So I would say it is not about lack of empathy but more about exercising power because you have the position and ability to do so with low or zero accountability or regard for impact. With great power coming great self-expression instead of responcibility.

My impression is that the fact that it is hard to objectively determine why someone is enforcing the rules is part of the point. The effect on the woman in your example is the same either way, but I think the employee's internal state does matter in terms of how it affects the future health and functioning of the organization. The employee warned the woman of the risks, she took them anyway, then chose to complain. If she hadn't been warned, she'd have a point, and in that case refusing to give a refund just because it's the rule instead of making an exception, without giving a reason like "I'm sorry, but I'm not allowed to, or I'll be fired," would be justifiably called blankfacing. It's worse if the employee knew about the crowdedness and deliberately chose not to say anything, than if they were unaware or just didn't think of it in time. It's much worse if the manager also refuses to bend the rules, because that should be part of what managers are for. In that case it would also be appropriate to refund the popcorn, or offer free tickets to a future showing.

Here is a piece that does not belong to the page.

{"material": "Fe in W at 600 K", "family": "solutes at the grain boundaries of liners, plugs and other chip metals", "design": {"metal": "W", "solute": "Fe", "kelvin": 600}, "subject": "A solute's segregation to high-angle grain boundaries of a metal", "method": "The DFT code: r²SCAN with PAW at 420 eV and Gaussian smearing of 0.2 eV, extrapolated to none, with spin where the host is Co, and a starting spin on solutes that may keep one. One solute lies in a crystal of 96 to 128 atoms, or at one of three high-angle boundaries in a periodic bicrystal of 80 to 112. The learned potential PET-OMat (or PET-MAD, for Ti, and for O and F in Co, Mo and W) picks up to four sites at each, and DFT relaxes them. The boundaries' widths, the harmonic vibrations and the thermal expansion come from such a potential. White and Coghlan's isotherm combines the sites. Each energy is corrected, from DFT's stress, for the strain that the cell would release if the grain could swell or the boundary widen. The boundary's stiffness is the potential's.", "check_against_measurements": {"summary": "No usable free energy of one solute was found measured in any of these metals, so the checks are on others. On fourteen pairs in Cu, Ni, Al, Pt and Nb, the change between two solutes was 0.28 eV off, against 0.46 for predicting no change, and on ten in Fe it was 0.55 against 0.35, mostly since P and S were 1.1 and 0.7 eV too strong, with nearly every large change in the right direction. The measured values were about 0.6 of ours, so the error grows with the strength. Four pairs in hcp metals were checked, which is too few for a verdict. Ca and Y in Mg (−0.37 and −0.25 eV) were near the −0.32 and −0.27 that we derived from single boundaries' profiles (Mouhib 2024, whose own value from the peak is about −0.16, and Robson 2016). Co and Cr in Zr were too strong by 1.2 and 0.5 eV, against tracer diffusion's −0.07 and 0 (Corvalán Moya 2007), and the cause is unchecked. In an as-grown Ru film, which needn't be at equilibrium, one impurity that segregates in our calculation wasn't enriched at the boundaries (Wang and co-workers). Nothing checks the deepest site or the added volume, and the clean boundaries' energies, which the reports print, failed a check against hot metals, by threefold in W and Mo.", "properties": {"free energy of segregation to the boundaries": {"bar": "unchecked", "least_change_taken_as_resolved": "0.7 eV"}}, "failed": {"a clean boundary's energy": "an error in a change of 0.60 in the logarithm, against a bar of 0.30 and 0.50 for predicting no change"}}, "limits": "Three ordered boundaries stand for a polycrystal's. The sites fill independently, so solutes neither attract nor repel one another, beyond their own images 5 to 10 Å away. Whether the solute would dissolve or precipitate isn't tested. A site is set aside if the boundary rebuilds around it and stays so without the solute. In the small cell one grain can slide about 1 Å towards a solute. Such sites are kept, and their number is rough. A solute with no preference comes out near −0.05 eV, since the sites that are counted can make several monolayers. The boundaries in Ti, hcp Co and Au include twins or other boundaries of low energy, since some that are more general rebuild in the potential. r²SCAN in the DFT code gives hcp Co a fault of −75 mJ/m², against a measured 27 (Korner 1983), and magnetises Pd, which is held nonmagnetic here. The causes are unchecked. A solute with spin starts from one state in each cell, and no lower one is sought. In test cells of non-magnetic metals, of which only Cu's had a grain boundary, other starts lowered none by more than 0.13 eV, except Co in Au (0.7 eV). At the twist boundaries of Ti and hcp Co, the k-mesh lacks some of the cell's symmetry along its long axis, which the DFT code may warn of. The effect wasn't measured.", "values": [{"property": "volume that one dissolved atom adds", "value": -3.056, "unit": "Å³"}, {"property": "free energy of segregation to the boundaries", "value": -0.873, "unit": "eV"}, {"property": "segregation energy at the deepest site that was calculated", "value": -1.184, "unit": "eV"}], "free_energy_of_segregation_eV_by_kelvin": {"400": -0.919, "500": -0.897, "600": -0.873, "700": -0.849, "800": -0.825, "900": -0.801}, "report": "W is bcc here, with a = 3.169 Å and a bulk modulus of 320 GPa.\nIn the grain, Fe (in place of one W, 14 neighbours at 2.73–3.15 Å and the next at 4.48, +2.9 µB) changes the volume by -3.06 Å³, or -19% of one W atom's. The learned potential PET-OMat relaxed that cell, and r²SCAN relaxed it further.\nThe energy to move one Fe from the grain to each site, without vibrations, so that a negative one attracts it. The learned potential PET-OMat picked and first relaxed these sites, and r²SCAN in the DFT code relaxed them further wherever its forces asked for that. A site's number names a place in that clean boundary, and is the same for every solute in this metal. Its count can take in other sites that are nearly alike.\n  Σ3(111) tilt, clean 2.58 J/m² at 0 K:\n    -1.05 eV, counted as 5.7 sites/nm² (interstitial, 11 neighbours at 2.26–2.89 Å and the next at 3.95, +1.6 µB)\n    -0.95 eV, counted as 11.5 sites/nm² (in place of one W, 0.1 Å from site 1, with like sites only 2.49 Å apart, 11 neighbours at 2.40–2.97 Å and the next at 4.17, +2.0 µB)\n  Σ5(310) tilt, clean 2.38 J/m² at 0 K:\n    -0.41 eV, counted as 12.6 sites/nm² (in place of one W, 0.1 Å from site 1, with like sites only 2.57 Å apart, 6 neighbours at 2.51–2.69 Å and the next at 3.02, +2.6 µB)\n    -0.12 eV, counted as 6.3 sites/nm² (interstitial, 9 neighbours at 2.27–2.87 Å and the next at 3.77, +0.2 µB)\n  Σ5(210) tilt, clean 2.93 J/m² at 0 K:\n    -1.18 eV, counted as 4.5 sites/nm² (interstitial, 10 neighbours at 2.38–3.04 Å and the next at 3.98, +0.9 µB)\n    -0.92 eV, counted as 4.5 sites/nm² (in place of one W, 0.1 Å from site 2, 12 neighbours at 2.48–3.19 Å and the next at 4.06, +2.4 µB)\n    -0.66 eV, counted as 4.5 sites/nm² (in place of one W, 0.2 Å from site 4, 12 neighbours at 2.46–3.23 Å and the next at 4.01, +2.5 µB)\n    Sites set aside, since the metal stayed rebuilt in the potential once the solute was gone: 2.\nTo the three boundaries together, at 600 K and a quarter of a monolayer, the free energy of segregation is -0.87 eV. It would be -0.97 without the vibrations and thermal expansion, which are the learned potential's, on the structures that it relaxed.", "cells": [{"cell": "clean grain", "k_mesh": [6, 6, 6], "energy_eV": -1330853.9643856292, "stress_GPa": [[0.0317, 0.0, -0.0], [0.0, 0.0317, 0.0], [-0.0, 0.0, 0.0317]], "total_site_moment_bohr_magnetons": 0.0, "start_made_by": "the ideal lattice", "start_angstrom": {"symbols": ["W", "W", "W", "W", "W", "W", "W", "W", "W", "W", "W", "W", "W", "W", "W", "W", "W", "W", "W", "W", "W", "W", "W", "W", "W", "W", "W", "W", "W", "W", "W", "W", "W", "W", "W", "W", "W", "W", "W", "W", "W", "W", "W", "W", "W", "W", "W", "W", "W", "W", "W", "W", "W", "W", "W", "W", "W", "W", "W", "W", "W", "W", "W", "W", "W", "W", "W", "W", "W", "W", "W", "W", "W", "W", "W", "W", "W", "W", "W", "W", "W", "W", "W", "W", "W", "W", "W", "W", "W", "W", "W", "W", "W", "W", "W", "W", "W", "W", "W", "W", "W", "W", "W", "W", "W", "W", "W", "W", "W", "W", "W", "W", "W", "W", "W", "W", "W", "W", "W", "W", "W", "W", "W", "W", "W", "W", "W", "W"], "cell": [[12.6752, 0.0, 0.0], [0.0, 12.6752, 0.0], [0.0, 0.0, 12.6752]], "positions": [[0.0, 0.0, 0.0], [1.5844, 1.5844, 1.5844], [0.0, 0.0, 3.1688], [1.5844, 1.5844, 4.7532], [0.0, 0.0, 6.3376], [1.5844, 1.5844, 7.922], [0.0, 0.0, 9.5064], [1.5844, 1.5844, 11.0908], [0.0, 3.1688, 0.0], [1.5844, 4.7532, 1.5844], [0.0, 3.1688, 3.1688], [1.5844, 4.7532, 4.7532], [0.0, 3.1688, 6.3376], [1.5844, 4.7532, 7.922], [0.0, 3.1688, 9.5064], [1.5844, 4.7532, 11.0908], [0.0, 6.3376, 0.0], [1.5844, 7.922, 1.5844], [0.0, 6.3376, 3.1688], [1.5844, 7.922, 4.7532], [0.0, 6.3376, 6.3376], [1.5844, 7.922, 7.922], [0.0, 6.3376, 9.5064], [1.5844, 7.922, 11.0908], [0.0, 9.5064, 0.0], [1.5844, 11.0908, 1.5844], [0.0, 9.5064, 3.1688], [1.5844, 11.0908, 4.7532], [0.0, 9.5064, 6.3376], [1.5844, 11.0908, 7.922], [0.0, 9.5064, 9.5064], [1.5844, 11.0908, 11.0908], [3.1688, 0.0, 0.0], [4.7532, 1.5844, 1.5844], [3.1688, 0.0, 3.1688], [4.7532, 1.5844, 4.7532], [3.1688, 0.0, 6.3376], [4.7532, 1.5844, 7.922], [3.1688, 0.0, 9.5064], [4.7532, 1.5844, 11.0908], [3.1688, 3.1688, 0.0], [4.7532, 4.7532, 1.5844], [3.1688, 3.1688, 3.1688], [4.7532, 4.7532, 4.7532], [3.1688, 3.1688, 6.3376], [4.7532, 4.7532, 7.922], [3.1688, 3.1688, 9.5064], [4.7532, 4.7532, 11.0908], [3.1688, 6.3376, 0.0], [4.7532, 7.922, 1.5844], [3.1688, 6.3376, 3.1688], [4.7532, 7.922, 4.7532], [3.1688, 6.3376, 6.3376], [4.7532, 7.922, 7.922], [3.1688, 6.3376, 9.5064], [4.7532, 7.922, 11.0908], [3.1688, 9.5064, 0.0], [4.7532, 11.0908, 1.5844], [3.1688, 9.5064, 3.1688], [4.7532, 11.0908, 4.7532], [3.1688, 9.5064, 6.3376], [4.7532, 11.0908, 7.922], [3.1688, 9.5064, 9.5064], [4.7532, 11.0908, 11.0908], [6.3376, 0.0, 0.0], [7.922, 1.5844, 1.5844], [6.3376, 0.0, 3.1688], [7.922, 1.5844, 4.7532], [6.3376, 0.0, 6.3376], [7.922, 1.5844, 7.922], [6.3376, 0.0, 9.5064], [7.922, 1.5844, 11.0908], [6.3376, 3.1688, 0.0], [7.922, 4.7532, 1.5844], [6.3376, 3.1688, 3.1688], [7.922, 4.7532, 4.7532], [6.3376, 3.1688, 6.3376], [7.922, 4.7532, 7.922], [6.3376, 3.1688, 9.5064], [7.922, 4.7532, 11.0908], [6.3376, 6.3376, 0.0], [7.922, 7.922, 1.5844], [6.3376, 6.3376, 3.1688], [7.922, 7.922, 4.7532], [6.3376, 6.3376, 6.3376], [7.922, 7.922, 7.922], [6.3376, 6.3376, 9.5064], [7.922, 7.922, 11.0908], [6.3376, 9.5064, 0.0], [7.922, 11.0908, 1.5844], [6.3376, 9.5064, 3.1688], [7.922, 11.0908, 4.7532], [6.3376, 9.5064, 6.3376], [7.922, 11.0908, 7.922], [6.3376, 9.5064, 9.5064], [7.922, 11.0908, 11.0908], [9.5064, 0.0, 0.0], [11.0908, 1.5844, 1.5844], [9.5064, 0.0, 3.1688], [11.0908, 1.5844, 4.7532], [9.5064, 0.0, 6.3376], [11.0908, 1.5844, 7.922], [9.5064, 0.0, 9.5064], [11.0908, 1.5844, 11.0908], [9.5064, 3.1688, 0.0], [11.0908, 4.7532, 1.5844], [9.5064, 3.1688, 3.1688], [11.0908, 4.7532, 4.7532], [9.5064, 3.1688, 6.3376], [11.0908, 4.7532, 7.922], [9.5064, 3.1688, 9.5064], [11.0908, 4.7532, 11.0908], [9.5064, 6.3376, 0.0], [11.0908, 7.922, 1.5844], [9.5064, 6.3376, 3.1688], [11.0908, 7.922, 4.7532], [9.5064, 6.3376, 6.3376], [11.0908, 7.922, 7.922], [9.5064, 6.3376, 9.5064], [11.0908, 7.922, 11.0908], [9.5064, 9.5064, 0.0], [11.0908, 11.0908, 1.5844], [9.5064, 9.5064, 3.1688], [11.0908, 11.0908, 4.7532], [9.5064, 9.5064, 6.3376], [11.0908, 11.0908, 7.922], [9.5064, 9.5064, 9.5064], [11.0908, 11.0908, 11.0908]]}, "relaxed_by_dft_angstrom": {"symbols": ["W", "W", "W", "W", "W", "W", "W", "W", "W", "W", "W", "W", "W", "W", "W", "W", "W", "W", "W", "W", "W", "W", "W", "W", "W", "W", "W", "W", "W", "W", "W", "W", "W", "W", "W", "W", "W", "W", "W", "W", "W", "W", "W", "W", "W", "W", "W", "W", "W", "W", "W", "W", "W", "W", "W", "W", "W", "W", "W", "W", "W", "W", "W", "W", "W", "W", "W", "W", "W", "W", "W", "W", "W", "W", "W", "W", "W", "W", "W", "W", "W", "W", "W", "W", "W", "W", "W", "W", "W", "W", "W", "W", "W", "W", "W", "W", "W", "W", "W", "W", "W", "W", "W", "W", "W", "W", "W", "W", "W", "W", "W", "W", "W", "W", "W", "W", "W", "W", "W", "W", "W", "W", "W", "W", "W", "W", "W", "W"], "cell": [[12.6752, 0.0, 0.0], [0.0, 12.6752, 0.0], [0.0, 0.0, 12.6752]], "positions": [[-0.0, -0.0, -0.0], [1.5844, 1.5844, 1.5844], [-0.0, -0.0, 3.1688], [1.5844, 1.5844, 4.7532], [-0.0, -0.0, 6.3376], [1.5844, 1.5844, 7.922], [-0.0, -0.0, 9.5064], [1.5844, 1.5844, 11.0908], [-0.0, 3.1688, -0.0], [1.5844, 4.7532, 1.5844], [-0.0, 3.1688, 3.1688], [1.5844, 4.7532, 4.7532], [-0.0, 3.1688, 6.3376], [1.5844, 4.7532, 7.922], [-0.0, 3.1688, 9.5064], [1.5844, 4.7532, 11.0908], [-0.0, 6.3376, -0.0], [1.5844, 7.922, 1.5844], [-0.0, 6.3376, 3.1688], [1.5844, 7.922, 4.7532], [-0.0, 6.3376, 6.3376], [1.5844, 7.922, 7.922], [-0.0, 6.3376, 9.5064], [1.5844, 7.922, 11.0908], [-0.0, 9.5064, -0.0], [1.5844, 11.0908, 1.5844], [-0.0, 9.5064, 3.1688], [1.5844, 11.0908, 4.7532], [-0.0, 9.5064, 6.3376], [1.5844, 11.0908, 7.922], [-0.0, 9.5064, 9.5064], [1.5844, 11.0908, 11.0908], [3.1688, -0.0, -0.0], [4.7532, 1.5844, 1.5844], [3.1688, -0.0, 3.1688], [4.7532, 1.5844, 4.7532], [3.1688, -0.0, 6.3376], [4.7532, 1.5844, 7.922], [3.1688, -0.0, 9.5064], [4.7532, 1.5844, 11.0908], [3.1688, 3.1688, -0.0], [4.7532, 4.7532, 1.5844], [3.1688, 3.1688, 3.1688], [4.7532, 4.7532, 4.7532], [3.1688, 3.1688, 6.3376], [4.7532, 4.7532, 7.922], [3.1688, 3.1688, 9.5064], [4.7532, 4.7532, 11.0908], [3.1688, 6.3376, -0.0], [4.7532, 7.922, 1.5844], [3.1688, 6.3376, 3.1688], [4.7532, 7.922, 4.7532], [3.1688, 6.3376, 6.3376], [4.7532, 7.922, 7.922], [3.1688, 6.3376, 9.5064], [4.7532, 7.922, 11.0908], [3.1688, 9.5064, -0.0], [4.7532, 11.0908, 1.5844], [3.1688, 9.5064, 3.1688], [4.7532, 11.0908, 4.7532], [3.1688, 9.5064, 6.3376], [4.7532, 11.0908, 7.922], [3.1688, 9.5064, 9.5064], [4.7532, 11.0908, 11.0908], [6.3376, -0.0, -0.0], [7.922, 1.5844, 1.5844], [6.3376, -0.0, 3.1688], [7.922, 1.5844, 4.7532], [6.3376, -0.0, 6.3376], [7.922, 1.5844, 7.922], [6.3376, -0.0, 9.5064], [7.922, 1.5844, 11.0908], [6.3376, 3.1688, -0.0], [7.922, 4.7532,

I'm curious what you make of this example from my own life. After graduating college I got a job, moved in with my girlfriend, and leased a car. As a result, my name wasn't on the apartment lease (we were not in violation of zoning rules due to me living there, and the landlord knew I was moving in) or any of the bills (the accounts were already set up), and the car registration listed the leasing company's address, not mine. To park on the street I needed to get a town permit. I went to the police station and was told I wasn't allowed to get a resident permit because I couldn't prove residency. The RMV told me there was no way or need to change the address on my license, I just needed to write the new address on a sticker and put it on the ID; this wasn't good enough for the police station either (reasonable enough so far). I asked what I could do to prove residency under these circumstances, and the person at the police station said she didn't know. No one else in the apartment had a car, so it wasn't an amount-of-parking issue. We had a visitor's parking permit, and I used that for lack of a better option. I got a ticket for being a resident using a visitor's permit. I went back and explained this to the person who issues the permits, and she noted that yes, that's how the system works, and no I still can't have a permit, and yes I will keep getting and have to pay tickets. She admitted that the rules are set up that way to make it hard for students to prove residency and get parking permits, in order to preserve spots for non-student residents, and this was catching me even though I was not a student. So I went back at other days and times until a different person was working, and then I was able to get a permit no problem - same documentation. I think "blankface" describes the permit-refuser's behavior extremely well, at least after I got the ticket.